What is needed: Please list, in order, the five field names that the message about the lateral join gives after "table1", leaving off the leading apostrophes.

Extract to read Block Start

Re: Lateral join not finding correlate variable

2020-11-18 Thread godfrey he

Hi Dylan,

Could you provide which Flink version you find out the problem with?
I test the above query on master, and I get the plan, no errors occur.
Here is my test case:

@Test
def testLateralJoin(): Unit = {
  util.addTableSource[(String, String, String, String,
String)]("table1", 'id, 'attr1, 'attr2, 'attr3, 'attr4)
  util.addTableSource[(String, String, String, String,
String)]("table2", 'id, 'attr1, 'attr2, 'attr3, 'attr4)
  val query =
"""

Extract to read Block End
Records Block Start

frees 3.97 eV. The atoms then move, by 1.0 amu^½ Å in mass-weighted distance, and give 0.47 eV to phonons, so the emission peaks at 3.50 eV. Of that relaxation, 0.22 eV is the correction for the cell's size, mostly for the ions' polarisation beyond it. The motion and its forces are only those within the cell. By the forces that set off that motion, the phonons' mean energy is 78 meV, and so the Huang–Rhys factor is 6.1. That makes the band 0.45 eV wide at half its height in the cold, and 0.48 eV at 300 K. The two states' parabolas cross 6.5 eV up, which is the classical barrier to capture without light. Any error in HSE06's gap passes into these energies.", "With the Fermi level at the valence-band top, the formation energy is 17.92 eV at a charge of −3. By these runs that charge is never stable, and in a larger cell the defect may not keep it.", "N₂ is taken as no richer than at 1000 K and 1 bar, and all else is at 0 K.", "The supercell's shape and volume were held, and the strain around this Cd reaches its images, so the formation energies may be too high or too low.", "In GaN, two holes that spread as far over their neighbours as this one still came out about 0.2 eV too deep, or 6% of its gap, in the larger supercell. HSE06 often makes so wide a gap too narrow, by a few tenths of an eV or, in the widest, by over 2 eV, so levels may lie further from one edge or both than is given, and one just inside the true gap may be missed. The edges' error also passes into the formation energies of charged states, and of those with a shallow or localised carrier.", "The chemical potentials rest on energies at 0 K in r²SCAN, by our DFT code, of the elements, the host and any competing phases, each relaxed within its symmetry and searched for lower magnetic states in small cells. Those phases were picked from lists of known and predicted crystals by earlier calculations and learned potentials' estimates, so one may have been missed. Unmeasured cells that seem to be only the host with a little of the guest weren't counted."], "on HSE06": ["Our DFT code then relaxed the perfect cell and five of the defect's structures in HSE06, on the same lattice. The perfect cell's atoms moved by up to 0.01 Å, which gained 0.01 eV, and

Records Block End
Records Block Start

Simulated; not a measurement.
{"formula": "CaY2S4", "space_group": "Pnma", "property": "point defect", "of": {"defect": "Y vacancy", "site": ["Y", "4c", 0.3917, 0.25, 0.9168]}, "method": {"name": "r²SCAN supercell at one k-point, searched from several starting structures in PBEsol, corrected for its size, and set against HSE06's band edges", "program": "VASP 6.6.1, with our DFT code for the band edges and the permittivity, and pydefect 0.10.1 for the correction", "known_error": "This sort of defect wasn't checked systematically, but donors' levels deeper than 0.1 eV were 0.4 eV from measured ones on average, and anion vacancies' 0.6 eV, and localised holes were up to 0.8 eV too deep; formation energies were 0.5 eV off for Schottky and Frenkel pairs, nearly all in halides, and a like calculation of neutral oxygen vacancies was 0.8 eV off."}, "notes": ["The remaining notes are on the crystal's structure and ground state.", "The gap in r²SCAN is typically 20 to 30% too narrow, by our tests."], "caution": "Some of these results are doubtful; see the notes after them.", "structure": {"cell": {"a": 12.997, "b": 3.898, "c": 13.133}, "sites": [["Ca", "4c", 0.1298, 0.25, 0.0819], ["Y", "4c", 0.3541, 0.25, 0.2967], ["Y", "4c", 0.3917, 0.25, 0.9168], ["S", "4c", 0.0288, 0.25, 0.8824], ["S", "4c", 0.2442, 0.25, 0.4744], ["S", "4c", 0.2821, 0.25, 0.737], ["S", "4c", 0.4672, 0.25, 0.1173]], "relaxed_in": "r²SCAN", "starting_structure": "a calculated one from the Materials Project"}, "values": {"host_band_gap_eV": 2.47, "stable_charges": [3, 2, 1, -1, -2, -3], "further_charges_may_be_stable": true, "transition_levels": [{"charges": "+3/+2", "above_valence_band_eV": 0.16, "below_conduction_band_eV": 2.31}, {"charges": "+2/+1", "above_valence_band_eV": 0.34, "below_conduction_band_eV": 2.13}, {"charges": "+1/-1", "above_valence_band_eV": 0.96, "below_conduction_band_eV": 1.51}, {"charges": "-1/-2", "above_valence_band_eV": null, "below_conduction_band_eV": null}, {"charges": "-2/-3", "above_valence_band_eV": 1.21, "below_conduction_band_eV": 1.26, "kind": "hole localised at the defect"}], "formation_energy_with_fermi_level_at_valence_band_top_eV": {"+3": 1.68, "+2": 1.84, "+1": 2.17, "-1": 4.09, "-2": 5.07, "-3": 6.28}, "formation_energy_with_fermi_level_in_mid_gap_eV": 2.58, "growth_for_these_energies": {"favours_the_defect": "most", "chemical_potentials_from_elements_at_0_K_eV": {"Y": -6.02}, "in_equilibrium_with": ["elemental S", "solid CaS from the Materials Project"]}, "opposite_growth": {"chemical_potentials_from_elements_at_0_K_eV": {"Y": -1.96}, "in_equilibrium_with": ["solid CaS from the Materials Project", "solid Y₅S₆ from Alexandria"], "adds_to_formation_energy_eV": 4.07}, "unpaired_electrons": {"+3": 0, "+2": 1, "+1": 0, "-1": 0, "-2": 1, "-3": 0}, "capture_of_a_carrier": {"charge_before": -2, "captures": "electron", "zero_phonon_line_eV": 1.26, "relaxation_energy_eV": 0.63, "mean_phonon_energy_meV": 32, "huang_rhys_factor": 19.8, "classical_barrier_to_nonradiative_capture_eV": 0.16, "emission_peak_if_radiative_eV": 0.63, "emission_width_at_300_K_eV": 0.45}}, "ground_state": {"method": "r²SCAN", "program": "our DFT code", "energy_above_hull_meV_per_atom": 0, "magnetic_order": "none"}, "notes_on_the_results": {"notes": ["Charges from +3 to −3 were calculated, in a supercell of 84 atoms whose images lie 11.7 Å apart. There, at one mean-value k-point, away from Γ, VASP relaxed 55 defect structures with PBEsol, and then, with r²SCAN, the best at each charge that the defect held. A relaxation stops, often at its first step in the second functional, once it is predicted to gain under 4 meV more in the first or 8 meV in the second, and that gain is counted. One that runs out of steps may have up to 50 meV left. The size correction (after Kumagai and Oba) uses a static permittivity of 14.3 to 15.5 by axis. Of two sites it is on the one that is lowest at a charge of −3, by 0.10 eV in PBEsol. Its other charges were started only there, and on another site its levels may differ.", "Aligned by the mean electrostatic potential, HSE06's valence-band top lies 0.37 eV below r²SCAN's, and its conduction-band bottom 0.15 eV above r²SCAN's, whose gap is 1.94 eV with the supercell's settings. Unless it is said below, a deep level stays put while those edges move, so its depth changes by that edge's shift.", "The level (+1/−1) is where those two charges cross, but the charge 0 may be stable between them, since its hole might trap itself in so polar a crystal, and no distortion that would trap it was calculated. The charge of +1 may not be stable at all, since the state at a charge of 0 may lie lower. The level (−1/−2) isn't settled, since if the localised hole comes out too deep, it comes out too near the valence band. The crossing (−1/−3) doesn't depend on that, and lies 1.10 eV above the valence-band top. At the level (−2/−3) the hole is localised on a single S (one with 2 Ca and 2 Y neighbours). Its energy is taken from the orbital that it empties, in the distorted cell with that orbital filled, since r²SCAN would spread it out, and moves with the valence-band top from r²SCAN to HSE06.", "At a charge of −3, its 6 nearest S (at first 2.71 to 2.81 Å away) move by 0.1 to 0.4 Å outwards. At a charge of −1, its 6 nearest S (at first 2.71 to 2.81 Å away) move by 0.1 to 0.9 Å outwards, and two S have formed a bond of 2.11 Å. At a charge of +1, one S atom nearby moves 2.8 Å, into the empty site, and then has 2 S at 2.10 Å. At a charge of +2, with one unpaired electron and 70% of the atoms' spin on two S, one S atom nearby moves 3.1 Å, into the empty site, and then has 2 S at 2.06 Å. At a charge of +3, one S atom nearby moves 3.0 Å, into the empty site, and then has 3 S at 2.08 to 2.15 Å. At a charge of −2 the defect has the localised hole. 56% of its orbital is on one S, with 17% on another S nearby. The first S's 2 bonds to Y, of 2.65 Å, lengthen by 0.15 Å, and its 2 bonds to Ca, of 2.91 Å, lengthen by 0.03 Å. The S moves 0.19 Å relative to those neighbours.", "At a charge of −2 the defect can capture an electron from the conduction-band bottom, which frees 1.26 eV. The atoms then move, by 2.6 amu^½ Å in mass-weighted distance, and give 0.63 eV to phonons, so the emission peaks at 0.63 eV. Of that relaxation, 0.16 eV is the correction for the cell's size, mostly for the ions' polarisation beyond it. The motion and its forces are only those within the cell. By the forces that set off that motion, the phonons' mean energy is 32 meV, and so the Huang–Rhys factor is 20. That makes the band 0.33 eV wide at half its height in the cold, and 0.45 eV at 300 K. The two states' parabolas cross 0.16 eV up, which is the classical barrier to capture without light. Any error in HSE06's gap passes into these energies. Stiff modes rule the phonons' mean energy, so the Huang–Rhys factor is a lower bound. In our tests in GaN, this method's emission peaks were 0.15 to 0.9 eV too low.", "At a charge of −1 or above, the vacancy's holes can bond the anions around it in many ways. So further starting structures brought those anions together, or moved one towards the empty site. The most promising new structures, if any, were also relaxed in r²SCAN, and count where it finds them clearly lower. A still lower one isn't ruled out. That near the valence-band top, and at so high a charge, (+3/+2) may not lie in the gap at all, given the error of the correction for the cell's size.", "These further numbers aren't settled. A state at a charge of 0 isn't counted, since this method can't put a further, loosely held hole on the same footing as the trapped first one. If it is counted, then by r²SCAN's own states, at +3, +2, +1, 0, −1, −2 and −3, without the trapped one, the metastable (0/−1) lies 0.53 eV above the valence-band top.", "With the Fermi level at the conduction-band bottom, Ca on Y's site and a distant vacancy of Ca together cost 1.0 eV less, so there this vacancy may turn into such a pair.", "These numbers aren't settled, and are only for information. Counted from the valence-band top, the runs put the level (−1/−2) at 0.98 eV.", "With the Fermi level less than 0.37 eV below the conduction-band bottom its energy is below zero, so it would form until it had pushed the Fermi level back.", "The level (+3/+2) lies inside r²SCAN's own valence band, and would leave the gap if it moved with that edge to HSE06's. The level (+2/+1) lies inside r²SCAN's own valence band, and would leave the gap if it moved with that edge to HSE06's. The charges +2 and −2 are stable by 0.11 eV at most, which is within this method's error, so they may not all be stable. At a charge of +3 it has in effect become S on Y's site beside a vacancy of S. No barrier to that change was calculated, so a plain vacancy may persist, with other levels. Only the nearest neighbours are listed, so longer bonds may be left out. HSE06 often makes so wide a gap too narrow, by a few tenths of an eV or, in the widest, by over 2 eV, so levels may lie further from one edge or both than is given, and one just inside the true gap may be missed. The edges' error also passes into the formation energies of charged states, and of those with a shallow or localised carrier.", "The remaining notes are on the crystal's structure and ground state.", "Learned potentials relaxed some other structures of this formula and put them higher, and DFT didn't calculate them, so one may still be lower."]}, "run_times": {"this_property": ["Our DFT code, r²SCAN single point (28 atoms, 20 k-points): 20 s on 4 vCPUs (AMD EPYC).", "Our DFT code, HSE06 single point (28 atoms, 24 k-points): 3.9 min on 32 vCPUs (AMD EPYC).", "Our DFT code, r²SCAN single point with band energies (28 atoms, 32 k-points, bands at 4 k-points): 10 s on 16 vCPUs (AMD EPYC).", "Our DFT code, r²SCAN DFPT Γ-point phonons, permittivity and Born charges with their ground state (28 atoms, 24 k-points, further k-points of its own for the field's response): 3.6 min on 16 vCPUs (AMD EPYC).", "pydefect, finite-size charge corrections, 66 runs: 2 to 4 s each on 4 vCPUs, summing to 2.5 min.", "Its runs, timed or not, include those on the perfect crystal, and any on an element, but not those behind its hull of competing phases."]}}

Records Block End

Solution: id, attr1, attr2, attr3, attr4